== To do ==
Everything from the line holding "Zn 0.144 0 8.727" to the end of the data must be reproduced exactly; include both boundary lines and nothing else.

== Exercise input ==
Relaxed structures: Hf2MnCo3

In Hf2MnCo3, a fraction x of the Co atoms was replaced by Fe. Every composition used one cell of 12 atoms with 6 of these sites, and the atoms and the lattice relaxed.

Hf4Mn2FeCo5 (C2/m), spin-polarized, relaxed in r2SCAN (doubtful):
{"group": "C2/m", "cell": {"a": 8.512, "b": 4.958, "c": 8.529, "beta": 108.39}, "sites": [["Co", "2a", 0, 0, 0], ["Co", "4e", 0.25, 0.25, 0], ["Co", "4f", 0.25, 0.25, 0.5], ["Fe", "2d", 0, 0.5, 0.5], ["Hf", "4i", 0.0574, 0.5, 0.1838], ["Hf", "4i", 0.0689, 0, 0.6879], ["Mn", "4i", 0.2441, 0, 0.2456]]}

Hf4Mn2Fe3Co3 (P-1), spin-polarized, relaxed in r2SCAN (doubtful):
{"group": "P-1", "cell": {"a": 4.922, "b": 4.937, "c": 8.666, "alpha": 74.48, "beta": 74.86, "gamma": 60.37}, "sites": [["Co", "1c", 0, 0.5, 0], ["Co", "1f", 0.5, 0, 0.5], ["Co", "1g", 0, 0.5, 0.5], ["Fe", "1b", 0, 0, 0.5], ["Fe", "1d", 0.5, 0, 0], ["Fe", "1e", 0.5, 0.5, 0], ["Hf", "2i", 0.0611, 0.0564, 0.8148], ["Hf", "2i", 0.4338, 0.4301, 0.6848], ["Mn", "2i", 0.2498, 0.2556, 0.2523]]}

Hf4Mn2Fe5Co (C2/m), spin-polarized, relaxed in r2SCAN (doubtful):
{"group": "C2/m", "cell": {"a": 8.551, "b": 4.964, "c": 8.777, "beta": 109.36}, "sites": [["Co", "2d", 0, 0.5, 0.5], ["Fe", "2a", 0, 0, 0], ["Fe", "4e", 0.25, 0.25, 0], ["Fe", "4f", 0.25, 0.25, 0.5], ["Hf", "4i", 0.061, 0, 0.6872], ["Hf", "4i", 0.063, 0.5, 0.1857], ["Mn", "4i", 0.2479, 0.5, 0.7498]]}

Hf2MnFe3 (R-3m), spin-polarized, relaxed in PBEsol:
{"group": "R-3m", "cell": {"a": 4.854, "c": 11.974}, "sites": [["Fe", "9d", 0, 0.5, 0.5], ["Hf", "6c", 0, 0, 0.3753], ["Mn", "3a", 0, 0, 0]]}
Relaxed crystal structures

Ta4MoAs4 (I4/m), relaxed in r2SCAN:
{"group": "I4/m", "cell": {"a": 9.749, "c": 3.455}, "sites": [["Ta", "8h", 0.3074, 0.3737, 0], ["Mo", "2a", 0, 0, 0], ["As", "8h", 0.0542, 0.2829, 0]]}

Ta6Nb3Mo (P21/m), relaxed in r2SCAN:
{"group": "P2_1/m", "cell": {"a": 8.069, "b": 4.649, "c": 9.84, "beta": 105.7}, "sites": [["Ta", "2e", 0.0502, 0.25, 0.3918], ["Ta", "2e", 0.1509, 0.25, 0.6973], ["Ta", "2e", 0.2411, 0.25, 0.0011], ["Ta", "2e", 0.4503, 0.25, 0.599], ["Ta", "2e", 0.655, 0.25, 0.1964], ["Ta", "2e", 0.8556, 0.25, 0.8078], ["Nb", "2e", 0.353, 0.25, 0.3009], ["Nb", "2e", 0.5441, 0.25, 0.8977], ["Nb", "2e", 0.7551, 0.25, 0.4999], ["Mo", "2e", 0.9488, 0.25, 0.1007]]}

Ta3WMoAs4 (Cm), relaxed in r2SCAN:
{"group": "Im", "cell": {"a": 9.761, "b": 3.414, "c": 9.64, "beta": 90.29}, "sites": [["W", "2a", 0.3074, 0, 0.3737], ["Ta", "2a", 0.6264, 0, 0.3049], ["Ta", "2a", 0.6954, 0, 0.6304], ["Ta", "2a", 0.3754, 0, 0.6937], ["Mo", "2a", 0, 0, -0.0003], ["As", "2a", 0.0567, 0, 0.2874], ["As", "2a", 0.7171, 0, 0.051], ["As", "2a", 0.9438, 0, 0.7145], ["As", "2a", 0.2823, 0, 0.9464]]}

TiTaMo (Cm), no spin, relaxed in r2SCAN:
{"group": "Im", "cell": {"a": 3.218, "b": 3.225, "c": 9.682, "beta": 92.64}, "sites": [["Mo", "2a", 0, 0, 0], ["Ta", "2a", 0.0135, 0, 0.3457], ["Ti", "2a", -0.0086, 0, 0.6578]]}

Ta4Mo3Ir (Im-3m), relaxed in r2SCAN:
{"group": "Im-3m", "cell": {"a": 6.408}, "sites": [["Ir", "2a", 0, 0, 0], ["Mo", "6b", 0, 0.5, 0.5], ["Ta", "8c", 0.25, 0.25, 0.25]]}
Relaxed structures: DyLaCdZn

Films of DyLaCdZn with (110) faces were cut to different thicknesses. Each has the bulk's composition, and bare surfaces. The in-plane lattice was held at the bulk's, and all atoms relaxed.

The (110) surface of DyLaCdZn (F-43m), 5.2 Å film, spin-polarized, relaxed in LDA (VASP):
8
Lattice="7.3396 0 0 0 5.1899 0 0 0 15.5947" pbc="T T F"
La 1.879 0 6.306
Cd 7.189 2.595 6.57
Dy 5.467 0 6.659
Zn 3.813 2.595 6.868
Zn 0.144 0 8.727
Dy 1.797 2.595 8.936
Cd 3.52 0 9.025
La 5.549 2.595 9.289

== Result below ==
Zn 0.144 0 8.727
Dy 1.797 2.595 8.936
Cd 3.52 0 9.025
La 5.549 2.595 9.289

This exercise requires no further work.